Exercise objective: In the listing below, the lines starting with the line with "separation 1.732 Å |" and going on through the line with "106 degrees |" are to be reproduced exactly, and only those.

Available records:
Calculated properties

crystal & space group & case & theory & E$_{f}$ [eV] \\
\hline
Ca$_{4}$CuGa & I422 & neutral vacant Cu site ($\mathrm{Va_{Cu}}$), 24 atoms per supercell, pure elements as reference & MACE-MPA-0 (machine-learned potential) & 0.4 \\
DFT results

1. ordered Cs0.5Rb0.5O3Br in R3m: PBEsol+D3(BJ) direction-averaged hole mass m_h (harmonic mean) 2.260 m_e
2. CaO, at 10 GPa: GW (G0W0@PBE) computed E_g 5.89 eV; vs experimental value: CaO (rocksalt, Fm-3m) at ambient pressure: band gap = 6.9 eV
3. TiTaC in P3m1: DFT (r2SCAN) ρλ figure of merit for basal-plane transport 8.659 10⁻¹⁶ Ω m², ρ_0 × λ (∥ c) 7.781 10⁻¹⁶ Ω m²
4. ordered In0.5Sc0.5N in P-4m2: PET-OMat-S (machine-learned potential) bulk modulus B_0 126 GPa
5. BiCsSe2 in R-3m: PET-OMAD-S (machine-learned potential) Hill-averaged shear modulus G_H 15.73 GPa, Young's modulus (Voigt–Reuss–Hill average) 40.44 GPa, elastic stiffness constant C11 51.99 GPa, elastic stiffness constant C12 14.74 GPa, elastic stiffness constant C13 23.99 GPa, elastic stiffness constant C33 55.33 GPa
6. Co2AgTa in P4/mmm, in the unit cell of TaRuCo2: DFT-PBEsol net magnetization 0.00 Bohr magnetons per atom
7. RbO in P63/mmc: DFT-PBEsol density 4.106 g/cm^3, mean nearest-neighbour distance 2.201 Å, cell parameter a 4.529 Å, unit cell dimension c 9.240 Å, average Rb-site bond length (6 nearest neighbors) 2.881 Å; vs experimental value: RbO (orthorhombic, Immm): density = 3.8 g/cm³ (298 K)
8. Al2PSb in P-4m2, -1% uniaxial strain along [100]: DFT-PBEsol Hill-averaged shear modulus G_H 36.00 GPa, Young's modulus (Voigt–Reuss–Hill average) 91.98 GPa, elastic strain energy 0.763 meV per atom, σ_uniaxial (tensile > 0) -1.000 GPa, Poisson's ratio (Voigt–Reuss–Hill average) 0.277
9. BN in F-43m: GW (G0W0@PBE) computed minimum direct band gap 11.06 eV; vs experimental value: BN (hexagonal (layered), P63/mmc): smallest direct gap = 6.42 eV (film, 300 K, photocurrent excitation spectroscopy)
10. B1 NaH: WC computed E_g 3.67 eV
11. rock-salt AgCl in Fm-3m: DFT-PBEsol direction-averaged hole mass m_h (harmonic mean) 0.633 m_e, Hill-averaged shear modulus G_H 7.82 GPa, Young's modulus (Voigt–Reuss–Hill average) 22.42 GPa, elastic stiffness constant C11 78.08 GPa, elastic stiffness constant C12 46.24 GPa; vs experimental value: shear modulus = 8.03 GPa (isotropic average of measured elastic constants), Young's modulus = 20 GPa, C11 = 60 GPa (single crystal, 298 K), C12 = 36.2 GPa (single crystal, 293 K, ultrasonic)
12. LuAuGe in P63mc, at 4 GPa: RPBE (remark: doubtful) density of states within about 0.2 eV of the Fermi energy 0.135 states/eV per atom
13. body-centered cubic Sr: PET-OMAD-S (machine-learned potential) Hill-averaged shear modulus G_H 8.05 GPa, Young's modulus (Voigt–Reuss–Hill average) 19.63 GPa, elastic stiffness constant C11 15.67 GPa, elastic stiffness constant C12 9.59 GPa, elastic stiffness constant C44 15.09 GPa, Poisson's ratio (Voigt–Reuss–Hill average) 0.218; vs experimental value: Sr (fcc, Fm-3m): Young's modulus = 15.7 GPa (300 K, annealed); Sr (α (A1), Fm-3m): shear modulus = 6.03 GPa (298 K), Poisson's ratio = 0.28 (298 K)
14. Pt: DFT-PBEsol bulk modulus B_0 293 GPa; vs experimental value: bulk modulus = 277 GPa (298 K)
15. V2ZrC3 in I4/mmm: PET-OMat-S (machine-learned potential) lowest q = 0 optical phonon frequency ν_opt (minus sign if imaginary) 199.5 cm-1
16. NbLiO2 in P63/mmc: DFT (LDA) average volume per atom 9.1 A^3/atom; vs experimental value: volume = 9.66 Å³/atom (diffraction)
Simulation summary

[r2SCAN+rVV10] Ho2Be2GeO7 in P-421m: formation energy per atom = -3.2 eV atom⁻¹
[r2SCAN] cubic La3Cu3Bi4 in I-43d, #220: formation energy per atom = -0.8 eV atom⁻¹
[r2SCAN] monoclinic SrCaYRuO6 in P2_1, #4: formation energy per atom = -2.7 eV atom⁻¹
[r2SCAN] orthorhombic potassium zirconate in Pnma, #62: formation energy per atom = -2.7 eV atom⁻¹
[r2SCAN] MnPd6Zn5 in Cmmm: formation energy per atom = -0.6 eV atom⁻¹
[HSE06] tetragonal Cu2InBSe4 in I-4, #82: formation energy per atom = -0.4 eV atom⁻¹
[r2SCAN] cubic zirconia in P-43m, #215: formation energy per atom = -3.7 eV atom⁻¹; vs measured: ZrO2 (α, P21/c): formation enthalpy = -1097.5 kJ/mol (298 K)
[r2SCAN+U] rhodochrosite (MnCO3) in R-3c: formation energy per atom = -1.9 eV atom⁻¹; vs measured: formation enthalpy = -894.1 kJ/mol (298 K)
[PBE0] CaO in Pm-3m: formation energy per atom = -2.5 eV atom⁻¹; vs measured: CaO (cubic, Fm-3m): formation enthalpy = -635.1 kJ/mol, or -3.291 eV/atom (298 K)
[r2SCAN] ErCoGe2 in Cmcm: formation energy per atom = -0.6 eV atom⁻¹
[HSE06+D3] orthorhombic Ag2SnSe2S in Cmc2_1, #36: formation energy per atom = -0.3 eV atom⁻¹
[r2SCAN] USn3 in Pm-3m: formation energy per atom = -0.3 eV atom⁻¹; vs measured: formation enthalpy = -96.6 kJ/mol (298 K)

First-principles data

| Crystal | System | Functional | Result |
|---|---|---|---|
| ligand-exchange pathway from Ti(CH3)Cl3 + Si2H6 to TiH(CH3)Cl2 + SiH3SiH2Cl in the gas phase | - | ωB97X-D3(BJ) | Ti-H distance (new bond, first product) 1.68 Å; BO_Mayer(Ti–H) of the new bond in product 1 0.97; first product's Hirshfeld charge on titanium 0.47 e; new Si–Cl bond length in the second product 2.06 Å; second-product Mayer bond order for the newly created Si–Cl bond 1.11; Hirshfeld charge of the reaction-site Si atom in the second product 0.25 e |
| gaseous TiH(NEt2)3 | - | PBE0-D3(BJ) | d(Ti-H), centre to ligand 1.747 Å; d(Ti-N), centre to ligand 1.877 Å; q(Ti) of the central atom, IAO 1.20 e; net atomic charge of the central titanium atom by Bader partitioning 2.03 e |
| gaseous TiHF3⁺ | doublet, rearranged, cation of: trifluorohydridotitanium | ωB97X-D3(BJ) | interatomic distance d(Ti-H) 2.903 Å; smallest Ti–F separation 1.732 Å |
| gaseous TiHF2⁻ | triplet, anion of: difluorohydridotitanium | ωB97X-D3(BJ) | interatomic distance d(Ti-H) 1.833 Å; Ti–F distance (center to ligand) 1.878 Å; angle subtended at Ti by two F atoms 132 degrees; θ_F-Ti-H 114 degrees |
| gaseous TiH2Cl2 | name: dichlorodihydridotitanium | ωB97X-D3(BJ) | Ti–H distance (center to ligand) 1.668 Å; Ti–Cl distance (center to ligand) 2.164 Å; angle subtended at Ti by two Cl atoms 120 degrees; θ_Cl-Ti-H 107 degrees; angle subtended at Ti by two H atoms 106 degrees |
| gaseous TiH4⁻ | doublet, anion of: titanium tetrahydride | ωB97X-D3(BJ) | Ti–H distance (center to ligand) 1.810 Å; min ∠H-Ti-H 103 degrees; largest H–Ti–H bond angle 113 degrees |
| gaseous TiH3(SH) | name: trihydrido(sulfanyl)titanium | ωB97X-D3(BJ) | Ti–H distance (center to ligand) 1.686 Å; interatomic distance d(Ti-S) 2.244 Å; min ∠H-Ti-H 109 degrees; largest H–Ti–H bond angle 111 degrees; θ_H-Ti-S 109 degrees |
| gas-phase ligand exchange TiCpCl3 + Si2H6 → TiHCpCl2 + SiH3SiH2Cl | - | ωB97X-D3(BJ) | Ti-H distance (new bond, first product) 1.65 Å; BO_Mayer(Ti–H) of the new bond in product 1 0.93; first product's Hirshfeld charge on titanium 0.33 e; new Si–Cl bond length in the second product 2.06 Å; second-product Mayer bond order for the newly created Si–Cl bond 1.11; Hirshfeld charge of the reaction-site Si atom in the second product 0.25 e |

Task output:
| gaseous TiHF3⁺ | doublet, rearranged, cation of: trifluorohydridotitanium | ωB97X-D3(BJ) | interatomic distance d(Ti-H) 2.903 Å; smallest Ti–F separation 1.732 Å |
| gaseous TiHF2⁻ | triplet, anion of: difluorohydridotitanium | ωB97X-D3(BJ) | interatomic distance d(Ti-H) 1.833 Å; Ti–F distance (center to ligand) 1.878 Å; angle subtended at Ti by two F atoms 132 degrees; θ_F-Ti-H 114 degrees |
| gaseous TiH2Cl2 | name: dichlorodihydridotitanium | ωB97X-D3(BJ) | Ti–H distance (center to ligand) 1.668 Å; Ti–Cl distance (center to ligand) 2.164 Å; angle subtended at Ti by two Cl atoms 120 degrees; θ_Cl-Ti-H 107 degrees; angle subtended at Ti by two H atoms 106 degrees |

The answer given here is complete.